READING PASSAGE:
[Start of section]

Yijun QIAO. He obtained his bachelor degree in 2015 from Huazhong University of Science and Technology. After then, he was a Ph.D. student at State Key Laboratory of Tribology of Tsinghua University. His research interests include lubrication mechanism and solid-liquid interfacial structure.
Yuhong LIU. She is an associate professor, received her Ph.D. degree in CAS Key Laboratory of Molecular Nanostructure & Nanotechnology Institute of Chemistry, Chinese Academy of Sciences, Beijing, China in 2005. She joined the State Key Laboratory of Tribology of Tsinghua University from 2005. Her research areas cover nanotribology, nanostructure, and nanotechnology of surface and interface, chemical-mechanical planarization, and water-based lubrication.
Liran MA. She received her BS degree from Tsinghua University in 2005, and received her Ph.D. degree from Tsinghua University in 2010. Following a postdoctoral period at the Weizmann Institute of Science in Israel, she is now working as an associate professor in State Key Laboratory of Tribology, Tsinghua University. Her interests in tribology have ranged from aqueous lubrication and hydration lubrication to the liquid/solid interface properties. She has published over 50 papers. Her work has been cited some 300 times. Her honors include the Hinwin Doctoral Dissertation Award (2011), the Maple leaf award for Outstanding Young Tribologists (2015), and Chang Jiang Scholars Program-Young Professor Award (2015).

[End of section]

EXERCISE: Check these statements against the text on three tribology researchers: (a) Yijun Qiao's bachelor degree came from Tsinghua University; (b) Yuhong Liu's research areas include water-based lubrication; (c) Liran Ma spent a postdoctoral period in Israel. For each, reply yes if it agrees with the text or no if it does not, and quote the words that decide it.

RECORDED INFORMATION:

[Start of section]

Output of a DFT surrogate for possibly hypothetical materials (not first-principles results)

Q: What does ML-HSE06 give for Hg₂La₂O₂STe [P1̄, #2]?
A: The αe is 29.2 Å³ per formula unit.

Q: What does ML-r²SCAN and r²SCAN+rVV10 give for Sr2Se3S [P1]?
A: The αe is 25.8 Å³ per formula unit.

Q: What does ML-HSE06 give for Ga(NH3)(NH2)F2 [P21/c]?
A: The αe is 6.18 Å³ per formula unit.

Q: What does ML-HSE06 give for OsPReSi₂ [Pbcn, #60]?
A: The αe is 13.6 Å³ per formula unit.

Task: estimate the ML-r²SCAN+U and HSE06 result for Sc3RuO5(OH)3 [P21/m].
Answer: αe 18.0 Å³ per formula unit

Task: estimate the ML-HSE06 result for Ca5NiO6 [C2/m].
Answer: αe 17.1 Å³ per formula unit

Q: What does ML-HSE06 give for germanium dichloride [Pnnm, #58]?
A: The αe is 8.9 Å³ per formula unit.

Q: What does ML-HSE06 give for SrGa2B2O7 [Cmcm]?
A: The αe is 13.1 Å³ per formula unit.

Task: estimate the ML-HSE06 result for AgAs₂O₈Ta [C2/m, #12].
Answer: αe 18.2 Å³ per formula unit

Task: estimate the ML-r²SCAN result for Sc2Ge2O7 [C2/m].
Answer: αe 15.0 Å³ per formula unit

Task: estimate the ML-r²SCAN result for Al₂Ca₄O₁₄PtSb₂ [I4/mmm, #139].
Answer: αe 32.6 Å³ per formula unit

Task: estimate the ML-HSE06 result for F₃₀Li₆Mn₉NpV [R3̄, #148].
Answer: αe 35.4 Å³ per formula unit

[End of section]

EXERCISE RESPONSE:
(a) No: "He obtained his bachelor degree in 2015 from Huazhong University of Science and Technology."
(b) Yes: "Her research areas cover nanotribology, nanostructure, and nanotechnology of surface and interface, chemical-mechanical planarization, and water-based lubrication."
(c) Yes: "Following a postdoctoral period at the Weizmann Institute of Science in Israel"